NC&StL locomotives were distinctive but disappeared all too soon.
The Nashville, Chattanooga & St. Louis Railway had its share of unique items and was a pioneer. Historian Dain L. Schult says the “NC,” as it was known, was the only southern road to try a Camelback and a duplex; neither type worked out. It was the first Southeast road to acquire 4-8-4s, which it called the Dixie type. In 1947, it outshopped its own streamliner, the City of Memphis, a handsome train of updated heavyweights led by a shrouded 4-6-2.
The Dixie Line, as the road called itself, ran five Russian Decapods on lighter-rail lines and kept three 2-8-8-2 Baldwin Mallets for pusher service on Tennessee’s Cumberland Mountain. Further, NC locomotives had distinctive, British-style capped smokestacks painted red. The roster’s zenith was 25 dual-service 4-8-4s. After J2s 565–569, the first Dixies, in 1930, Schenectady built two groups of 10 J3-class streamstyled sisters in 1942–43. Their different style running-board skirts led to the nicknames “Yellow Jackets” for the 570s and “Stripes” for the 580s.
NC&StL was among southern roads to dieselize early, doing so after World War II. A 1906 Baldwin 2-8-0 led the last steam run, a Bruceton-Union City, Tenn., passenger local on Jan. 4, 1953. The transition began with a 1941 order for Alco S1 switchers, 4 received by 1946. During the war came 7 each Alco S2s and Baldwin VOs, plus an EMD SW1 and an NW2. During 1948-52, NC went on a big EMD spree, taking 19 switchers of three models, 52 F units, and 37 GP7s. It also bought four GE 44-tonners in 1950 for light yard duty. NC totaled 9 F3As, 12 F3Bs, 23 F7As, and 8 F7Bs, all considered “dual-service” units, but only the B units had steam generators.

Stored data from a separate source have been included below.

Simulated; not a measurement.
{"formula": "CeIn2WO8", "space_group": "Cmmm", "property": "Bader charges", "method": {"name": "r²SCAN, with Bader's analysis of the density", "program": "our DFT code", "known_error": "In our tests on over 100 crystals, our DFT code's and VASP's mean charges of an element differed by 0.01 e in the median, and by about 0.3 e at most, in perchlorates, where our DFT code's match a calculation with all the electrons."}, "notes": ["A Bader charge is not an oxidation state: in a salt it's usually smaller, and in an alloy it also counts how the atoms share the space.", "Our own script averages the atoms' charges, and gives any maximum of the density on a bond between two like atoms of a non-metal or metalloid to those atoms.", "The values leave out spin–orbit coupling.", "The remaining notes are on the crystal's structure and ground state.", "The gap in r²SCAN is typically 20 to 30% too narrow, by our tests."], "values": {"mean_charges_e": {"Ce": 2.41, "In": 2.03, "W": 3.17, "O": -1.2}, "mean_basin_volumes_Å3": {"Ce": 15.9, "In": 11.8, "W": 8.7, "O": 13.7}}, "structure": {"cell": {"a": 6.81, "b": 6.918, "c": 6.678}, "sites": [["Ce", "2a", 0, 0, 0], ["In", "4l", 0, 0.5, 0.2591], ["W", "2d", 0, 0, 0.5], ["O", "4g", 0.3098, 0, 0], ["O", "4h", 0.2846, 0, 0.5], ["O", "8n", 0, 0.1866, 0.2884]], "relaxed_in": "r²SCAN", "starting_structure": "a calculated one from the Alexandria database"}, "ground_state": {"method": "r²SCAN", "program": "our DFT code", "energy_above_hull_meV_per_atom": 41, "magnetic_order": "none"}, "run_times": {"this_property": ["Our DFT code, r²SCAN single point with Bader charges (12 atoms, 256 k-points): 32 s on 4 vCPUs (Intel Xeon)."]}}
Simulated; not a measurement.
{"formula": "Fr5PaO5", "space_group": "C2/m", "property": "spin–orbit splittings at the band edges", "method": {"name": "r²SCAN with spin–orbit coupling", "program": "dft", "known_error": "In our tests on 11 semiconductors with no atom heavier than tellurium, r²SCAN's split-off energies were typically 5% under the measured ones (in Carrier and Wei, arXiv:cond-mat/0403409), while its gaps are usually too narrow, and its spin splittings have had only one test against measurement (Sakano et al., arXiv:1205.3005)."}, "notes": ["The bands, and so the gap, were made self-consistent with spin–orbit coupling, with no atom moved.", "The crystal has an inversion, which with time reversal keeps every level twofold, so no band's spins are split.", "Coordinates of k are in the reciprocal axes of the conventional cell.", "The remaining notes are on the crystal's structure and ground state.", "Nearly all the compounds of Fr from which the hull is built are copies of like elements' compounds, so a missing competing phase is likelier than usual.", "Few compounds of Pa have been made, so a missing competing phase is likelier than usual.", "Where empty 5f levels set the gap, that in r²SCAN+rVV10 can be far narrower than a hybrid functional's, and we haven't tested it against measurement.", "With spin–orbit coupling a gap in r²SCAN+rVV10 is usually too narrow, so it needn't be nearer the real one than the gap without."], "values": {"r²SCAN_gap_without_the_coupling_eV": 1.51, "r²SCAN_gap_with_the_coupling_eV": 1.4, "valence_top_at": "zone-boundary point k = (1, 0, 0)", "conduction_bottom_at": "Γ", "valence_spin_splitting_meV": 0, "valence_spin_splitting_coefficient_α_eV_Å": 0, "conduction_spin_splitting_meV": 0, "conduction_spin_splitting_coefficient_α_eV_Å": 0}, "structure": {"cell": {"a": 13.644, "b": 5.449, "c": 8.295, "beta": 109.93}, "sites": [["Fr", "2a", 0, 0, 0], ["Fr", "4i", 0.3209, 0, 0.1865], ["Fr", "4i", 0.3329, 0, 0.6741], ["Pa", "2c", 0, 0, 0.5], ["O", "2d", 0, 0.5, 0.5], ["O", "4i", 0.1088, 0, 0.7497], ["O", "4i", 0.1225, 0, 0.3971]], "relaxed_in": "r²SCAN+rVV10", "starting_structure": "a guess, made by putting other elements into another crystal's structure, with its cell estimated from like compounds, by learned potentials and a fit to DFT's volumes"}, "ground_state": {"method": "r²SCAN+rVV10", "program": "dft", "energy_above_hull_meV_per_atom": 0, "magnetic_order": "none"}, "notes_on_the_results": {"notes": ["Without the coupling, neither edge is a threefold level that lies clear of the other bands, so no split-off energy is given."]}, "run_times": {"this_property": ["r²SCAN single point, 2 runs (11 atoms): 16 s (36 k-points) and 47 s (144 k-points) on 4 vCPUs (Intel Xeon).", "r²SCAN single point with band energies (11 atoms, 36 k-points, bands at 86 k-points): 8 s on 16 vCPUs (AMD EPYC).", "r²SCAN single point with band energies (11 atoms, 36 k-points, bands at 10 k-points): 19 s on 4 vCPUs (Intel Xeon).", "r²SCAN+SOC single point with band energies (11 atoms, 36 k-points, with a search for the band edges over many further k-points): 4.3 min on 16 vCPUs (AMD EPYC).", "Together these used 76 vCPU-minutes."]}}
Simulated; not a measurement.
{"formula": "Cu2FeGa", "space_group": "P4/mmm", "property": "plasma frequency and Fermi velocity", "method": {"name": "r²SCAN", "program": "The DFT code and BoltzTraP2 26.3.1", "known_error": "In our tests on 28 metals, its plasma frequencies missed the measured ones by 13% in the median and were mostly too high, most of all in the magnets Fe and FeSn, at 1.7 and 2.6 times the measured."}, "notes": ["BoltzTraP2 interpolated the bands from 195 irreducible k-points. The sums over the Fermi surface are at 300 K, without spin–orbit coupling. The plasma frequency is Drude's, unscreened. All electrons are taken to have one mean free path λ, which isn't calculated. Correlations that make electrons heavier are left out.", "These are the figures of the magnetic order that is given, and can change much with that order.", "The remaining notes are on the crystal's structure and ground state.", "r²SCAN puts the magnetic metals Cr, Fe and Co too low in energy beside many of their compounds, so one that has been made can seem unstable, most of all where that element is among its competing phases.", "r²SCAN can give a metal moments that are too large, or that the real one lacks, and can choose the wrong order."], "values": {"plasma_frequency_eV": 4.04, "rms_fermi_velocity_1e5_m_per_s": 3.89, "resistivity_times_mean_free_path_1e-16_ohm_m2": 14.2, "lowest_plasma_frequency_eV": 2.13, "highest_plasma_frequency_eV": 4.72, "resistivity_times_mean_free_path_along_best_axis_1e-16_ohm_m2": 11.3, "resistivity_times_mean_free_path_along_worst_axis_1e-16_ohm_m2": 29.4}, "structure": {"cell": {"a": 3.63, "c": 3.699}, "sites": [["Cu", "2e", 0, 0.5, 0.5], ["Fe", "1a", 0, 0, 0], ["Ga", "1c", 0.5, 0.5, 0]], "relaxed_in": "r²SCAN", "starting_structure": "a calculated one from the Alexandria database"}, "ground_state": {"method": "r²SCAN", "program": "dft", "energy_above_hull_meV_per_atom": 89, "magnetic_order": "antiferromagnetic"}, "notes_on_the_results": {"notes": ["The plasma frequency is 4.72 eV in the ab plane and 2.13 along c, with a root mean square of 4.04. On their own k-mesh, these sums have 0.50 states per eV and atom at the Fermi level.", "The resistivity times λ is 11.3 × 10⁻¹⁶ Ω m² in the ab plane and 29.4 along c, with a harmonic mean of 14.2."]}, "run_times": {"this_property": ["r²SCAN single point with band energies, 3 runs (8 atoms, 968 k-points, spin-polarised): from 13 s (bands at 90 k-points) to 35 s (bands at 320 k-points) on 16 vCPUs, summing to 62 s.", "BoltzTraP2, band interpolation and Boltzmann transport, 2 runs (8 atoms, 14 bands): 13 s (90 irreducible k-points) and 14 s (195 irreducible k-points) on 4 vCPUs (Intel Xeon).", "Together these used 18 vCPU-minutes."]}}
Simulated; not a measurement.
{"formula": "TiCoSb", "space_group": "F-43m", "property": "the elastic constants, and the bulk, shear and Young's moduli", "method": {"name": "small strains, starting from the crystal as relaxed in vdW-DF-cx", "program": "VASP 6.6.1", "run_in": "vdW-DF-cx", "as_run": ["VASP strained the relaxed crystal, in vdW-DF-cx."], "in_general": "The cell is strained slightly along each independent direction, its atoms are relaxed, and the elastic constants are read from the stresses, in the ground state's own method and magnetic order. The moduli are Hill's means for a dense polycrystal at 0 K. They say how a perfect crystal gives at first, and nothing of when it yields or breaks. Our DFT code, VASP or ABINIT gives the forces and stresses, and our own scripts fit the constants to them. Outside our DFT code they also relax the atoms, and they correct VASP's stress for its cutoff."}, "notes": ["VASP strained the relaxed crystal, in vdW-DF-cx."], "structure": {"cell": {"a": 5.829}, "sites": [["Ti", "4a", 0, 0, 0], ["Co", "4c", 0.25, 0.25, 0.25], ["Sb", "4b", 0.5, 0.5, 0.5]], "relaxed_in": "vdW-DF-cx", "starting_structure": "a calculated one from the Materials Project"}, "values": {"bulk_modulus_in_GPa": 155, "shear_modulus_in_GPa": 80, "Young's_modulus_in_GPa": 205}, "notes_on_the_results": {"notes": ["Elastic constants in GPa (atoms relaxed under strains of about 1%): C₁₁ = 282, C₁₂ = 90.9, C₄₄ = 71.4.", "A polycrystal, by Hill's mean: bulk modulus 155 GPa, shear modulus 80.2 GPa, Young's modulus 205 GPa, Poisson's ratio 0.28."]}, "run_times": {"this_calculation": ["The learned potential PET-OMat, finite-difference Hessian to precondition DFT's relaxation, 2 runs (3 atoms): 8 to 9 s each on 4 vCPUs (AMD EPYC).", "VASP, vdW-DF-cx relaxation in a fixed cell for the elastic constants, 2 runs (3 atoms, 7×7×7 k-mesh, 3 steps): 58 to 93 s each on 16 vCPUs (AMD EPYC).", "Together these used 41 vCPU-minutes."]}}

Its first six GP7s, 700-705, had switcher (Type A) trucks, which crews hated for their bone-rattling rides. The last five, 750-754, had steam generators and, like the Fs, were painted blue and gray; other diesels wore maroon with a yellow band, a livery also seen on some freight cars.
The NC&StL had been under Louisville & Nashville control since before the turn of the 20th century, and the L&N merged the NC&StL in 1957.
The diesel locomotives were facing south on the far west tracks of Union Station in Memphis. Although the Beaux-Arts architecture of Memphis Union Station (built 1912) had stone masonry on the front and sides, the rear was brick as shown in the background.